The truth is that the ADL’s identification with the Jewish community and its tendency to shed light on uncomfortable truths make the organization an easy mark for those looking to attack Jews but wary of saying so out loud.
“This isn’t actually about the ADL,” Greenblatt told me this week. “As often is the case, we’re simply a stand-in for the Jews or the Zionists.”
“This is not about banning the ADL, per se – though trying to disempower and disarm ADL in this moment of surging antisemitism is deliberate and evil – it’s really about banning the Jews’ ability to defend themselves and trying to make all of us cower, to intimidate us, to make us afraid,” he said.
He’s right.
That the attacks on the ADL are coming from both the far right and hard left perfectly illustrates the bipolar nature of contemporary antisemitism. Long considered the province of the extreme right, Jew hatred today is also rampant in many corners of the progressive left, where Israel and Zionism are scorned with unparalleled fervor. As perhaps the most visible Jewish organization in America, and one that is both unabashed and effective in its advocacy for the Jewish community, the ADL serves as a convenient target for the fire currently being unleashed on it from both extremes of the political map.

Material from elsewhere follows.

* tetragonal Ni$_5$In$_4$Al (No. 123): ML-r²SCAN, from the Fermi surface ⟨ω$_p$⟩ 6.30 eV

The ADL is a totem, a symbol. Just as, to antisemites, Israel is the Jew in national form and George Soros and the late Sheldon Adelson are the embodiment of the Jew in human form, the ADL is the Jew in organizational form – too powerful, too loud, too unwilling to take their abuse lying down.
While no organization is perfect and the ADL has made its share of missteps over the years, the fact that it is being targeted by two parallel campaigns, from the two primary sources of modern-day antisemitism, that share the same goal of silencing and marginalizing it should be the greatest indication that the organization is doing something right.
They attack the ADL because, in their eyes, the ADL represents the Jews. And that should give us every reason we need to support it.